The Availability of Preliminary Remedies as A Reason to Arbitrate IP Disputes

By Daniels, James E. | Dispute Resolution Journal, November-January 2006 | Go to article overview

The Availability of Preliminary Remedies as A Reason to Arbitrate IP Disputes


Daniels, James E., Dispute Resolution Journal


IP licensors and licensees tend to shy away from using an arbitration clause because of the erroneous belief that arbitrators cannot issue preliminary remedies to preserve the status quo. This article sets the record straight on the arbitral power to issue preliminary injunctions and other interim remedies.

* A music publisher learns that an "evergreen" song licensed years ago for synchronization in a major studio's feature film is now in a soon to be released DVD version of the film. If the use is not covered by the license agreement, how can the IP owner seek quick relief to prevent the release of the DVD?

* Strapped for cash and hoping to pay current bills with future profits, a fledgling consumer goods company threatens to launch a big ad campaign before paying the ad agency for its creative, copyrighted concepts. The ad agency's agreement with the client is pretty clear that copyright ownership does not pass to the client until it pays the agency's fee. The agreement also contains an arbitration clause. How can the ad agency prevent the client's launch of the ad campaign?

* An IP licensee owes significant royalties and is rumored to be moving its assets out of the country. How can the IP owner/licensor attach the disappearing assets and get a needed audit?

The answer to these three scenarios, as this article will show, can be achieved in private commercial arbitration.

These scenarios demonstrate how urgent the problem can be for owners of copyrighted materials, trademarks and service marks, and other intellectual property (IP). Once IP is used in an unauthorized way and dispersed into the marketplace, the owner has to try to regain control over the property, stop the wrongdoer from continuing the unauthorized use, and obtain adequate monetary compensation for the unauthorized use.

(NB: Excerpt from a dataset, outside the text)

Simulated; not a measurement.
{"formula": "BiNi2Te2", "space_group": "P6_3/mmc", "property": "electric field gradients and quadrupole couplings", "method": {"name": "r²SCAN+rVV10", "program": "dft", "known_error": "In our tests on 74 crystals, 83 quadrupole couplings of various elements lay typically 10% from the measured ones, and within 25% four times in five, though small ones can be far off."}, "notes": ["The gradients are for atoms at rest. Vzz is the tensor's principal value of largest size. A coupling is the size of eQVzz/h, for the isotope's tabulated quadrupole moment Q (Stone, IAEA, INDC(NDS)-0833, 2021, and for Bi arXiv:2503.19488). The gradients are calculated with harder PAW data than usual, which can change the gradients at elements other than Bi by about a tenth.", "Spin–orbit coupling is left out, which can move the gradients at and beside Bi and Te. In our tests it moved some heavy elements' by next to nothing, and Bi's in Bi₂Se₃ by over half."], "caution": "Some of these results are doubtful; see the notes after them.", "structure": {"cell": {"a": 3.965, "c": 15.99}, "sites": [["Bi", "2c", "1/3", "2/3", 0.25], ["Ni", "4e", 0, 0, 0.1617], ["Te", "4f", "1/3", "2/3", 0.5906]], "relaxed_in": "r²SCAN+rVV10", "starting_structure": "a calculated one, made by putting other elements into a structure from the Materials Project or the Crystallography Open Database and relaxing it with the learned potential PET-OMat"}, "values": {"sites": {"Bi": {"Vzz_1e21_V_per_m2": 39.4, "asymmetry": 0.0, "Vzz_axis": "along c", "isotope": "209Bi", "quadrupole_coupling_size_MHz": 402, "highest_NQR_line_MHz": 67.0}, "Ni": {"Vzz_1e21_V_per_m2": null}, "Te": {"Vzz_1e21_V_per_m2": 0.04, "asymmetry": 0.0}}}, "ground_state": {"method": "r²SCAN+rVV10", "program": "dft", "energy_above_hull_meV_per_atom": 10, "magnetic_order": "none"}, "notes_on_the_results": {"notes": ["In 10²¹ V/m², Vzz comes out as +0.1 (asymmetry 0.00) at Ni. That isn't given as a value, since it changes much with the k-points.", "By Löwdin's projections, Bi's p orbital along the axis of Vzz holds 0.98 electrons, and the two across it 1.14 each on average. These counts move charge from anions to cations, so they compare only between sites with like neighbours, and to about 0.03 electron. In our tests an imbalance of under 0.2 electron followed the gradient poorly.", "At Te, a coarser mesh of k-points may change the gradient by up to a quarter, or by 0.04 × 10²¹ V/m² where it is small."]}, "run_times": {"this_property": ["r²SCAN+rVV10 single point with electric field gradients, 2 runs (10 atoms, 800 eV cutoff): 31 s (1,024 k-points) and 54 s (2,646 k-points) on 16 vCPUs (AMD EPYC).", "r²SCAN+rVV10 single point (10 atoms, 588 k-points): 43 s on 4 vCPUs (AMD EPYC).", "Together these used 26 vCPU-minutes."]}}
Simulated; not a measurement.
{"formula": "Co2IrSb6", "space_group": "P-31m", "property": "orbital make-up of the electronic states", "method": {"name": "r²SCAN, with Löwdin's projections of the states", "program": "our DFT code", "known_error": "In our tests on 61 crystals, our DFT code and VASP agreed within 0.05 eV on a centre and 1 point on a share nine times in ten, but another choice of orbitals often changes a share by 10 to 60% of itself, and typically moves a centre by 0.1 eV, or by 0.3 for an early metal's d and 0.7 for a metal's p."}, "notes": ["Our DFT code projects the states on free atoms' orbitals, made orthogonal by Löwdin's method, and our own script averages over energy, so counts and shares are approximate.", "A shell's centre is the mean energy of the middle 80% of its filled states, over all its element's atoms, and its marks are the means around their 10% and 90% points. Its count includes its share of the bonds, so a formally empty shell has one too.", "Energies are from the Fermi level, and states are counted down to −12 eV, or −17 for Sb 5s and Sb 5p. A shell may have gaps between its marks, so its centre is a mean and needn't be a level. Weight in a distant band can pull a mark far out, and the centre too.", "Densities of states are of both spins, and are converged to about 5%, except beside narrow peaks and in dips. Those at the Fermi level are averaged over about 0.1 eV, so beside a steep edge they take in its tail.", "The rest of the states lies in shells that aren't named, such as most elements' outer s, or in no orbital, as between the atoms. Most metals' empty p shells aren't projected on, so their neighbours' counts and shares take in part of that weight.", "These states are calculated without spin–orbit coupling, which would split Ir 5d and Sb 5p.", "The remaining notes are on the crystal's structure and ground state.", "r²SCAN puts the magnetic metals Cr, Fe and Co too low in energy beside many of their compounds, so one that has been made can seem unstable, most of all where that element is among its competing phases."], "structure": {"cell": {"a": 6.599, "c": 5.137}, "sites": [["Co", "2c", "1/3", "2/3", 0], ["Ir", "1b", 0, 0, 0.5], ["Sb", "6k", 0.3483, 0, 0.2496]], "relaxed_in": "r²SCAN", "starting_structure": "a calculated one from the Alexandria database"}, "values": {"filled_shells": {"Co 3d": {"electrons_per_atom": 8.1, "centre_eV": -1.55, "lower_mark_eV": -3.2, "upper_mark_eV": -0.5}, "Ir 5d": {"electrons_per_atom": 8.2, "centre_eV": -2.82, "lower_mark_eV": -5.3, "upper_mark_eV": -1.3}, "Sb 5s": {"electrons_per_atom": 1.7, "centre_eV": -9.18, "lower_mark_eV": -11.3, "upper_mark_eV": -4.5}, "Sb 5p": {"electrons_per_atom": 3.2, "centre_eV": -3.05, "lower_mark_eV": -6.8, "upper_mark_eV": -0.6}}, "states_at_the_fermi_level_per_eV_per_atom": 0.49, "mean_states_per_eV_per_atom_in_ranges_from_the_fermi_level": {"−1.5 to 0 eV": 1.09, "−0.3 to 0 eV": 0.72, "0 to 0.3 eV": 0.48, "0 to 1.5 eV": 0.29}, "shares_at_the_fermi_level_percent": {"Sb 5p": 51, "Co 3d": 36, "Ir 5d": 7, "Sb 5s": 2, "the rest": 4}, "states_at_the_fermi_level_per_eV_per_atom_of_its_element": {"Co 3d": 0.79, "Ir 5d": 0.29, "Sb 5s": 0.017, "Sb 5p": 0.37}}, "ground_state": {"method": "r²SCAN", "program": "our DFT code", "energy_above_hull_meV_per_atom": 139, "magnetic_order": "none"}, "notes_on_the_results": {"notes": ["Within 1.5 eV of the Fermi level the density of states, per eV and atom and averaged over about 0.1 eV, is highest (1.88) at −1.25 eV. It stays above half of that from −2.48 to −0.98 eV, which reaches beyond those 1.5 eV. Within 1.5 eV of the Fermi level it is lowest (0.12) at +0.80 eV."]}, "run_times": {"this_property": ["Our DFT code, r²SCAN single point with density of states (9 atoms, 252 k-points, 1,872-point k-mesh for the density of states): 28 s on 16 vCPUs (Intel Xeon)."]}}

This problem has become especially acute in today's world of digitally formatted IP, where transmission is so easy, fast and untraceable-and second nature to many who think copyrighted works fall into the public domain once downloaded into a computer. For this reason, many IP licenses contain a clause requiring the licensee to acknowledge that a breach of the license is presumptively injurious to the licensor and that the injury is irreparable and can be enjoined without proof of monetary harm. This allows the IP owner to head into court to seek a preliminary injunction against continued unauthorized use of the property.

But what if the parties had negotiated an arbitration clause? The IP owner could seek the same relief from an arbitrator.

However, many IP lawyers have steered their clients away from arbitration out of the belief that preliminary injunctions and similar interim relief that could stop seemingly wrongful IP infringement in its tracks, before the merits of the case can be tried, are not available in arbitration proceedings. But that belief could not be further from the truth. Preliminary remedies are very much a part of arbitration and are included in the arbitrator's arsenal of powers.

The Federal Arbitration Act and State Law Counterparts

One reason why the power of arbitrators to issue interim remedies went largely untapped and underestimated in past decades is that the Federal Arbitration Act (FAA),1 enacted in 1925, and state laws modeled on the 1955 Uniform Arbitration Act (UAA), were silent on the subject of preliminary relief. These landmark statutes were not directed to arbitral powers or to the arbitration process itself,2 but to the issues most central to the basic role of arbitration in dispute resolution, namely, jurisdictional issues, enforceability of the arbitration agreement, and enforceability of the award. The FAA (which applies to all arbitration agreements in contracts "involving commerce") and the UAA-modeled arbitration statutes direct courts to enforce arbitration clauses according to their terms and to stay their own proceedings so that arbitration can proceed without judicial involvement.